The goal of this project is to perform on-board, online and real-time pose and offline shape estimation of humans and animals in outdoor scenarios, using a team of micro aerial vehicles (MAVs) with only on-board, monocular RGB cameras. To realize such an outdoor motion capture system we need to address both the control and the perception related research challenges. In this project we purely address the perception problem. In a separate ongoing project we solve the control-related challenges, with perception problem in the loop.
The perception functionality of AirCap is split into two phases, namely, i) online data acquisition phase, and ii) offline pose and shape estimation phase.
During the online data acquisition phase, the MAVs detect and track the 3D position of a subject while following them. To this end, they perform online and on-board detections using a deep neural network (DNN)-based detector. DNNs often fail at detecting small-scale objects or those that are far away from the camera, which are typical characteristics of a scenario with aerial robots. In our solution [ ] the mutual world knowledge about the tracked person is jointly acquired by our multi-MAV system during cooperative person tracking. Leveraging this, our method actively selects the relevant region of interest (ROI) in images from each MAV that supplies the highest information content. Our method not only reduces the information loss incurred by down-sampling the high-res images, but also increases the chance of the tracked person being completely in the field of view (FOV) of all MAVs. The data acquired in the online data acquisition phase consists of images captured by all MAVs (see, for example, the left image above) and their camera extrinsic and intrinsic parameters.

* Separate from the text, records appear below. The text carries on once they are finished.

First-principles data

According to evGW0@r2SCAN, Ga$_4$B$_3$As$_7$ (space group R3m) (+2% (0001) biaxial strain) has a computed direct band gap of 0.850 eV.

DFT results

DFT-PBEsol run on ZrTiCo2Bi2 (space group #115), lattice parameters set to ZrTiCo2Sb2 values (remark: doubtful) finished: static dielectric constant = 29.6
PBE+D3(BJ) run on Cd2I3Cl (space group #166) finished: static dielectric constant = 9.6
DFT-r2SCAN run on KYS2 (space group #166) finished: static dielectric constant = 10.9
DFT-PBE run on CsBe2BO3F2 (space group #155) finished: static dielectric constant = 5.4
DFT-r2SCAN run on ZrSn3C4 (space group #215) finished: static dielectric constant = 15.1
DFT (LDA) run on rock-salt LiCl (space group Fm-3m), +4.5% biaxial strain in the (110) plane finished: static dielectric constant = 16.7 [experimental value: unstrained LiCl (Fm-3m): static permittivity = 11.95]
DFT-PBE run on Li3Sb (space group Fm-3m), +1.2% biaxial strain in the (111) plane finished: static dielectric constant = 24.6
DFT-PBE run on Zr3Si3N8 (space group #44), lattice parameters set to Ge3Si3N8 values (remark: doubtful) finished: static dielectric constant = 31.4
DFT-r2SCAN run on alpha-LiAlO2 (space group #166) finished: static dielectric constant = 11.0
DFT-PBEsol run on PbSb2O6 (space group P-31m) finished: static dielectric constant = 16.2
DFT-PBEsol run on SnO2 (space group #227) finished: static dielectric constant = 7.2 [experimental value: SnO2 (P42/mnm): static permittivity = 9 (ceramic)]
DFT-PBEsol run on Tl3AsS3 (space group R3m), -2% biaxial strain in the (11-20) plane (remark: doubtful) finished: static dielectric constant = 26.3
DFT-PBEsol run on K2Sb2Al2O7 (space group #164) finished: static dielectric constant = 8.3
DFT-PBEsol run on Sr2NCl (space group #166), +2% (0001) biaxial strain finished: static dielectric constant = 16.3
DFT-PBEsol run on GaAlP2 (space group #115), +1.2% (110) biaxial strain finished: static dielectric constant = 11.8
PBE+D3(BJ) run on trigonal Se (space group #154), +2.4% (0001) biaxial strain (remark: doubtful) finished: static dielectric constant = 20.7 [experimental value: unstrained Se (trigonal, P3121): static permittivity = 8.5]
DFT-r2SCAN run on Rb2PtF6 (space group P-3m1), +0.75% shear strain between [11-20] and [1-100] finished: static dielectric constant = 5.5
DFT-PBE run on wurtzite MgTe (space group #186), +1.5% (10-10) biaxial strain finished: static dielectric constant = 8.1 [experimental value: unstrained MgTe (β, wurtzite, P63mc): static permittivity = 6.1]
DFT-r2SCAN run on beta-Si3N4, -1.6% (0001) biaxial strain finished: static dielectric constant = 7.7 [experimental value: unstrained Si3N4 (β, P63/m): static permittivity = 7.9 (ceramic, 298 K)]
PBE+D3(BJ) run on ZrS2 (space group #164) finished: static dielectric constant = 36.7 [experimental value: static permittivity = 34.5 (in the basal plane, infrared reflectivity)]
DFT-PBE run on Cd3ZnS4 (space group #215) (remark: doubtful) finished: static dielectric constant = 10.2
DFT-PBE run on 6H-ZnS (space group #186), -1.5% uniaxial strain parallel to [0001] finished: static dielectric constant = 9.2 [experimental value: unstrained ZnS (cubic, F-43m): static permittivity = 8.32]
DFT (LDA) run on wurtzite BP, pressurized to 2.5 GPa finished: static dielectric constant = 9.3 [experimental value: BP (cubic, F-43m) at ambient pressure: static permittivity = 11 (298 K)]
DFT-r2SCAN run on InGa2P3 (space group I-4m2), -3.6% uniaxial strain along [100] finished: static dielectric constant = 11.8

First-principles data

LDA run on S (space group P3121) finished: bulk modulus B0 = 24 GPa; vs experiment: S (Fddd): bulk modulus = 7.8 GPa (298 K)
PET-OMat-S (machine-learned potential) run on AgIn4AuSn4 (space group C2) finished: bulk modulus B0 = 46 GPa
PET-OMat-S (machine-learned potential) run on rock-salt CrN (space group Fm-3m) (remark: not the ground state) finished: bulk modulus B0 = 201 GPa; vs experiment: bulk modulus = 257 GPa (powder, 300 K, synchrotron X-ray diffraction in a large-volume press)
r²SCAN+D3(BJ) run on antifluorite Li2S (space group Fm-3m) finished: bulk modulus B0 = 44 GPa; vs experiment: bulk modulus = 52 GPa
SevenNet-l3i5 (machine-learned potential) run on SnGeSi2O8 (space group P2/m) finished: bulk modulus B0 = 229 GPa
PBE run on Sr2HfSnO6 (space group C2/m) finished: bulk modulus B0 = 147 GPa
PET-OMAD-S (machine-learned potential) run on ordered Hf0.5Ti0.5C (space group P4/mmm) finished: bulk modulus B0 = 248 GPa
PET-OMAD-S (machine-learned potential) run on YGa2AlN4 (space group P2/m) finished: bulk modulus B0 = 187 GPa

{"compound": "PbSi5N8", "space_group": "Pm, monoclinic", "method": "PET-MAD-S 1.6 (machine-learned potential)", "volume per atom [Å³ per atom]": 11}
{"compound": "Mn2NiZn", "space_group": "P4/mmm", "system": "+1% uniaxial strain along [100]", "method": "PET-OMat-S (machine-learned potential)", "volume per atom [Å³ per atom]": 13}
{"compound": "zinc metagermanate (ZnGeO3)", "space_group": "C2/c, monoclinic", "system": "[001] axis strained uniaxially by +1.2%", "method": "DFT (PBE)", "a-axis lattice constant [Å]": 10.27, "unit cell dimension b [Å]": 9.538, "unit-cell parameter c [Å]": 5.556, "mass per unit volume [g/cm3]": 4.883, "mean nearest-neighbour distance [Å]": 1.824, "smallest first-neighbour distance of oxygen [Å]": 1.773}
{"compound": "InAlPSb", "space_group": "P3m1", "method": "PBE+D3(BJ)", "volume per atom [Å³ per atom]": 27}
{"compound": "cubic BaZrO3", "space_group": "Pm-3m", "system": "-0.75% biaxial strain in the (001) plane", "method": "GW (G0W0@PBEsol)", "calculated minimum vertical band gap [eV]": 4.931, "experiment": "unstrained BaZrO3 (cubic perovskite, Pm-3m): smallest direct gap 5.3 eV (Gamma-Gamma)"}
{"compound": "AuMg6Sb", "space_group": "Amm2, orthorhombic", "method": "DFT (PBEsol)", "remark": "doubtful", "density of electronic states g(E) within roughly 0.2 eV on either side of the Fermi level [states/eV per atom]": 0.349}
{"compound": "fluorite magnesium fluoride", "space_group": "Fm-3m, cubic", "system": "[110] axis strained uniaxially by -2%", "method": "vdW-DF-cx", "calculated minimum vertical band gap [eV]": 6.851, "experiment": "unstrained MgF2 (P42/mnm): band gap 12.4 eV (reflectance)"}
{"compound": "AgHgPd2", "space_group": "C2/m, monoclinic", "method": "DFT (PBE)", "total DOS at the Fermi energy [states/eV per atom]": 0.497}
{"compound": "rock-salt TlBr", "space_group": "Fm-3m", "system": "on the lattice of TlCl", "method": "r2SCAN meta-GGA", "calculated minimum vertical band gap [eV]": 2.045, "experiment": "unstrained TlBr (Pm-3m): smallest direct gap 3.05 eV (optical)"}
{"compound": "LiKO8I2", "space_group": "R-3m, rhombohedral", "method": "DFT (PBE)", "calculated minimum vertical band gap [eV]": 1.560}
{"compound": "SnSTe", "system": "atomically thin sheet", "method": "DFT (PBE)", "remark": "doubtful", "work function [eV]": 5.5}
{"compound": "Sc8AlInN10", "space_group": "R-3m", "system": "at 3 GPa", "method": "DFT (PBE)", "volume per atom [Å³ per atom]": 11}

Calculated properties

[r2SCAN meta-GGA] Y2TcH6 (space group Fm-3m): phonon-limited resistivity at 300 K = 141.8 μΩ cm
[r2SCAN meta-GGA] hexagonal SnSc2Te (space group P-6m2): phonon-limited resistivity at 300 K = 32.2 μΩ cm
[DFT (PBEsol)] LiMgPdAl (space group F-43m): phonon-limited resistivity at 300 K = 5.5 μΩ cm
[DFT (PBEsol)] D022 Al3Hf: phonon-limited resistivity at 300 K = 9.9 μΩ cm
[r2SCAN meta-GGA] hexagonal Pd2IrLi3 (space group P-6m2): phonon-limited resistivity at 300 K = 5.7 μΩ cm
[r2SCAN meta-GGA] orthorhombic Ag2Ca2Li (space group Immm): phonon-limited resistivity at 300 K = 12.4 μΩ cm
[r2SCAN meta-GGA] LiNiRhGe (space group F-43m): phonon-limited resistivity at 300 K = 8.4 μΩ cm
[r2SCAN meta-GGA] tetragonal Al2OsTc (space group P4/nmm): phonon-limited resistivity at 300 K = 28.8 μΩ cm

In the second phase, which is offline, human pose and shape as a function of time are estimated using only the acquired RGB images and the MAV's self-localization poses (the camera extrinsics). Using state-of-the-art methods like VNect or HMR, one can obtain only noisy 3D estimate. Moreover, these estimates from separate cameras cannot be fused easily due to ambiguity in scale and perspectives. In our recently-submitted work we leverage them as noisy sensors for 2D joints positions and show how they can be efficiently fused to obtain a consistent 3D pose and shape estimate.